In my experience, some Black people feel hard done by to have got to where they are and thus feel the next person needs to do the same thing — that it’s not their job to help them. So I’d say right now the expectation is pretty low. We need to turn that on its head and think, ‘I struggled to get where I am, so I need to make it easier for the person coming after me.’
I tend to think about what’s the easiest thing I can ask from this person. My perspective is that we, as a community, need to be more helpful to each other.
ES: You can never guarantee you’re going to get somebody a job, but what you can do is even the distribution of opportunity a little, because access to that sort of conversation is systematically uneven. I wonder if it is a generational thing, whether that mentality will soften a little bit — I hope it does.
CA: The final tip I have is around building personal capabilities and skills that are going to help you understand and influence those around you — a skill that in your lectures you called ‘self-monitoring’. The fact of the matter is that if you’re a black professional in a high-powered industry, the likelihood is most of the people in the room will not look like you or have the same background and experiences that facilitate rapport-building. Are there any tips you have for developing such a capability as a Black professional?
ES: That’s a really good question. One approach is to think about how performers go about it — people like actors, people who do public speaking for a living. But the biggest challenge for being a consistently great self-monitor is first, understanding what a situation demands of you and then two, being able to enact that.
There’s a theoretical tension here between self-monitoring and workplace authenticity. There’s a lot of great research on the benefits that accrue to people when they feel they can be authentic at work. But that almost exists in tension with this, because what I am telling students to do with self-monitoring is not that at all.
But there are ways to do this that are authentic and represent a self-expression that feels like you, it’s just that it’s not your first thought.

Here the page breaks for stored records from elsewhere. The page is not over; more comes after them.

| Compound | Symmetry | System | Functional | Remark | Result |
|---|---|---|---|---|---|
| gallium nitride (GaN) | - | N–N complex (Nᵢ–Nᵢ), charge +1, spin 1/2, about C1 symmetry, nucleus: Ga with 4 N at 1.85 to 2.01 Å and 2 Ga at 2.72 to 2.73 Å, 1.85 Å from the atom with the most spin | HSE06 | the isotropic part lacks core polarization | isotropic ⁶⁹Ga hyperfine coupling a 45.2 MHz; axial ⁶⁹Ga hyperfine coupling b (A∥ = a + 2b) 3.76 MHz |
| Si₃₀B₈O₇₂ model of borosilicate glass with four B for every 15 Si | - | reaction Si-O + H2O → Si-OH + H-O of one molecule with one Si-O bond, at one 1.63 Å bond picked as typical, with the attacked Si bonded to 4 O, and the leaving O to 2 Si at an angle of 124° to the bond | r2SCAN on r2SCAN+rVV10 geometries | the same calculation in r2SCAN+rVV10 missed its lab check on reaction energies; the glass is a bond-switching model | reaction energy (from the free gas and the empty glass, negative if favourable) 0.41 eV |
| low-density a-InGaZnO₄ (ρ = 5.24 g/cm³) | - | In atom (bonded to 6 O at 2.07 to 2.24 Å), defect-free, quenched sample 1 | HSE06 on r2SCAN geometries | such values missed their lab check, which had only other elements; a learned potential made the glass | quadrupole coupling C_Q of ¹¹⁵In 195 MHz |
| 4H-silicon carbide | - | Si-vacancy-assisted migration of Si-site Se, path: the lowest for long-range travel within one plane, charge +1 | DD-r2SCAN | not checked against measurements | migration barrier 6.18 eV |
| dissociative electron attachment to gas-phase SbOF₃ yielding SbF₃⁻ + O | - | - | r2SCAN-D4//ωB97X-D3(BJ) | not checked against measurements | thermochemical threshold energy at 0 K 0.97 eV |
| isolated neutral Cl–Nb diatomic system | - | lowest electronic state found, spin-unrestricted | scalar-relativistic CCSD(T) | unlike r2SCAN's | net number of unpaired spins (0.35 Å apart) 2; net number of unpaired spins (1.1 Å apart) 0.00; net number of unpaired spins (1.4 Å apart) 2; net number of unpaired spins (1.5 Å apart) 2 |
| zirconium diphosphide (ZrP₂) | Pnma, orthorhombic | r2SCAN structure, axes b < a < c | r2SCAN | - | ballistic conductance per area (across the (111) plane) 0.148 ×10¹⁵ S/m² |
| CF adsorbate on a clean TiSi₂(001) substrate (C54 phase) | - | coverage 0.64 per nm², intact | optB88-vdW | the thin slab distorts; the surface is metastable, as it has a lower form; at best metastable, as a reacted form is lower in r2SCAN+rVV10 | shortest bond from adsorbate C to surface Si 1.86 Å |
| amorphous InGaZnO_x (In/Ga/Zn molar ratio 3/1/2) | - | In atom (bonded to 5 O at 2.08 to 2.19 Å), defect-free, quenched sample 6 | r2SCAN | such values missed their lab check, which had only other elements; a learned potential made the glass | quadrupole coupling C_Q of ¹¹⁵In 127 MHz; field-gradient asymmetry η 0.55 |
| P substituting for Cu at the coincidence interface of Al-terminated θ-CuAl2(001) with TiN(001) | - | one solute atom per 0.72 nm², matched at 1:4 surface cells, rotated by 0°, TiN strained by 0.3% and 0.3% | PBEsol | the same calculation in r2SCAN missed its lab check; an idealized interface, with no sites tried inside the TiN | Rice-Wang change in the work of separation per solute atom (negative if embrittling) (solute on the CuAl2 fracture surface) -1.02 eV |
| H atom transfer from adsorbed COOH to the Si-terminated Mo₃Si(110) surface, leaving CO₂* | - | - | rev-vdW-DF2 | not checked against measurements | reaction energy (each species adsorbed separately) 0.07 eV |
| ReGe2 | C2/m | r2SCAN structure, axes b < c < a | PBEsol + Boltzmann transport with a constant mean free path | the same calculation in r2SCAN missed its lab check; a component's sign depends on the scattering that is assumed; so anisotropic that a polycrystal's value can lie far from the mean | ordinary weak-field Hall coefficient at 295 K (negative if electron-like) (averaged over directions) 3.58 ×10⁻¹⁰ m³/C |
| the aqueous conversion of [Ni(C2H6O7P2)(H2O)4] (octahedral, triplet, ligand bound by 2 phosphoryl O, protonated at alcohol O and phosphoryl O ×2) to [Ni(C2H6O7P2)(H2O)3] (octahedral, triplet, ligand bound by 1 alcohol OH and 2 phosphoryl O, protonated at coordinated alcohol O and phosphoryl O ×2) | - | balanced by liquid water; ligand, in any protonation state: 1-hydroxyethane-1,1-diphosphonate | ωB97M-V/SMD//B3LYP-D4 with no outer waters | not checked against measurements | standard Gibbs energy change at 25 °C 9.4 kJ/mol |
| RP-phase Sr₂TiO₄ co-doped with 2 La at the Sr site and 2 Sc at the Ti site per 4 f.u. | - | lowest arrangement found, stress-free, space group Pc, the ideal Ruddlesden-Popper cell's axes a ≤ b | PBEsol | the same calculation in r2SCAN+rVV10 missed its lab check | soft-mode frequency along a 150 cm-1; soft-mode frequency along b 150 cm-1; soft-mode frequency along c 200 cm-1; soft-mode share of the ionic permittivity along a 0.21; soft-mode share of the ionic permittivity along b 0.21; soft-mode share of the ionic permittivity along c 0.29 |
| gas-phase dissociation c-C3F6O⁺ (rearranged) → C2F3O (SMILES F[C]1OC1(F)F) + CF3⁺ | - | parent molecule: hexafluoropropylene oxide | ωB97M-V//ωB97X-D3(BJ) | not checked against measurements | dissociation energy at 0 K 2.51 eV |
| germanium (Ge) | - | substitutional Cr atom, net spin 3 μB at charge -1 and 4 μB at charge -2 | DD-r2SCAN | the carrier changes its orbital on the way; one charge would lose its carrier to a band; this level is far from its measurements; such barriers missed their lab check, and real ones can be far lower | Marcus capture barrier (electron capture at charge -1) 0.08 eV; Marcus capture barrier (hole capture at charge -2) 1.37 eV |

Your first thought is, who should I be in this situation?
I bring it up because I think it’s a good tip, but it reflects the problem — the fact that I am telling a segment of my students to think harder in a certain situation, and I don’t like that. I still think it’s good advice, but it frustrates me that that’s where I land.

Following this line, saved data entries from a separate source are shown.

trigonal PtS2 [No. 164], 2D sheet, N = 4 layers | MS2 | EA 4.83 eV
trigonal WMoAl10 [No. 149], neutral vacant Al site (site 5 of 5), 36-atom supercell, referenced to the pure elements | DFT-PBEsol | formation energy 1.89 eV
W2Mo [P-3m1], neutral Mo-on-W antisite, 27-atom cell | DFT-r2SCAN | density of electronic states g(E) within roughly 0.4 eV on either side of the Fermi level 0.485 states/eV per atom
tetragonal TiNbRu2 [No. 123], (110) face, 6.6-Å-thick slab | DFT-PBEsol | E_vac − EF 4.30 eV
rhombohedral MgAl2O4 [No. 160], Si substitutional on Al (4-fold site), 1/8 substitution | PET-OMat-S (machine-learned potential) | ΔE_sub 3.71 eV
YSc2InN4 [R3m], neutral In-on-Y antisite, 32-atom cell | r²SCAN+rVV10 | computed largest eigenvalue gap in the neighborhood of the Fermi level 1.280 eV | computed electronic gap between occupied and empty levels 1.280 eV
Pb2Pt2S3Se5, 2D sheet | DFT-PBEsol (remark: doubtful) | VBM depth below vacuum 5.77 eV
rhombohedral InAlAsSb [No. 160] | DFT-r2SCAN | density of electronic states g(E) within roughly 0.4 eV on either side of the Fermi level 0.408 states/eV per atom
Sc4AlGaN6 [C2/m], (010) surface, 13.8 Å film | DFT-PBE (remark: doubtful: it includes the strain energy of another functional's geometry) | specific surface energy 2.50 J/m2
rhombohedral TaMoS2Se2 [No. 160], P substitutional on Se (next to 3 Mo), 1/8 substitution | PBE+D3(BJ) | ΔE_sub 1.22 eV
BiSbSe3, Ti substituting for Bi in a sheet, 1 in 4 | DFT-HSE06 (remark: doubtful: the run may have ended in a false, metastable or unconverged electronic or spin state) | EA 4.59 eV
trigonal CoNi2Si6 [No. 164], (11-20) face, 7.6-Å-thick slab | DFT (LDA) | E_vac − EF 5.04 eV
orthorhombic Ga4AlP5 [No. 44], (100) face, 7.8-Å-thick slab | DFT-r2SCAN | specific surface energy 0.94 J/m2
cubic LiAg2Cd [No. 225], (110) face, 6.9-Å-thick slab | DFT-PBE | specific surface energy 0.70 J/m2
monoclinic InSb3Te6 [No. 8], 2D sheet, 1 monolayer | PBE+D3(BJ) (remark: doubtful) | VBM depth below vacuum 5.02 eV
trigonal NbSi5C6 [No. 156], B substitutional on C (site 3 of 6), 16.7% B doping | DFT-r2SCAN | density of electronic states g(E) within roughly 0.4 eV on either side of the Fermi level 0.051 states/eV per atom
orthorhombic GeSiO4 [No. 31], (100) face, 8.4-Å-thick slab | HSE06@PBE | EA 5.38 eV
rhombohedral ScTe2Sb3Se [No. 160], (11-20) face, 10.4-Å-thick slab | DFT-PBE | E_vac − EF 4.13 eV
CdCl2, Sb substitutional on Cd in a sheet, 25% Sb doping | DFT-PBEsol | VBM depth below vacuum 5.02 eV
hexagonal LaRu3B2 [No. 191], C substitutional on B, 1/12 substitution | PET-OMAD-S (machine-learned potential) | ΔE_sub 0.88 eV
Si3H, neutral vacant Si site (site 2 of 3) in a sheet, 32-atom host supercell | PBE+D3 (remark: doubtful) | total magnetization of the cell 0.143 Bohr magnetons | largest atomic spin magnetic moment 0.009 Bohr magnetons
BaSrNF [R3m] | DFT-PBEsol | me* 0.67 m_e
Hf2NbN3 [P-3m1], Ta substituting for Nb, 1 in 4 | DFT-PBE | ΔE_sub 0.26 eV
cubic MgZnRh4O8 [No. 216] | DFT-PBE | computed band-gap energy 0.82 eV
rhombohedral CrCl3, 2D sheet, 1 monolayer | rVV10 | EA 4.97 eV
rhombohedral AgAl3 [No. 166] | vdW-DF-C09 (remark: doubtful) | mean Fermi velocity ⟨vF⟩ 9.848 10⁵ m/s
CaCo2As2, (101) surface slab, thickness: approx. 7 Å, indexing: ordered cell | DFT (LDA) | E_vac − EF 4.70 eV
zinc-blende ZnO, (110) face, 9.7-Å-thick slab | HSE06@PBE | computed min. direct gap 2.782 eV [measured: bulk ZnO (zinc blende, F-43m): band gap 3.27 eV]
beta-FeB | DFT-PBE | cell volume per atom 8.0 Å³/atom [measured: volume 8.23 Å³/atom (300 K, diffraction)]
tetragonal ZrO2, (100) face, 5.4-Å-thick slab | vdW-DF-cx | computed band-gap energy 2.51 eV [measured: bulk ZrO2 (tetragonal, P42/nmc): band gap 5.8 eV]
tetragonal PbF2 [No. 92], (001) face, 6.0-Å-thick slab | HSE06@PBE | computed band-gap energy 5.40 eV [measured: bulk PbF2 (phase not stated): band gap 5.8 eV (300 K)]
CrSi2 [P6422], neutral Cr vacancy, 27-atom cell | LAK | computed electronic gap between occupied and empty levels 0.000 eV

CA: I remember reflecting on this after the class and thinking that you have to accept that you’ll need to have some flexibility in different scenarios to get to where you need to be. But also you need to think beforehand about where your boundaries are, and so long as those boundaries aren’t crossed, you can mould to the situation to influence and to get to where you want to go. And that’s how I think about it going forward.
ES: You have your true North and you know what that is. And as long as you’re not asked to or feel compelled to step outside that, then, yes, that’s a really good way of thinking about it.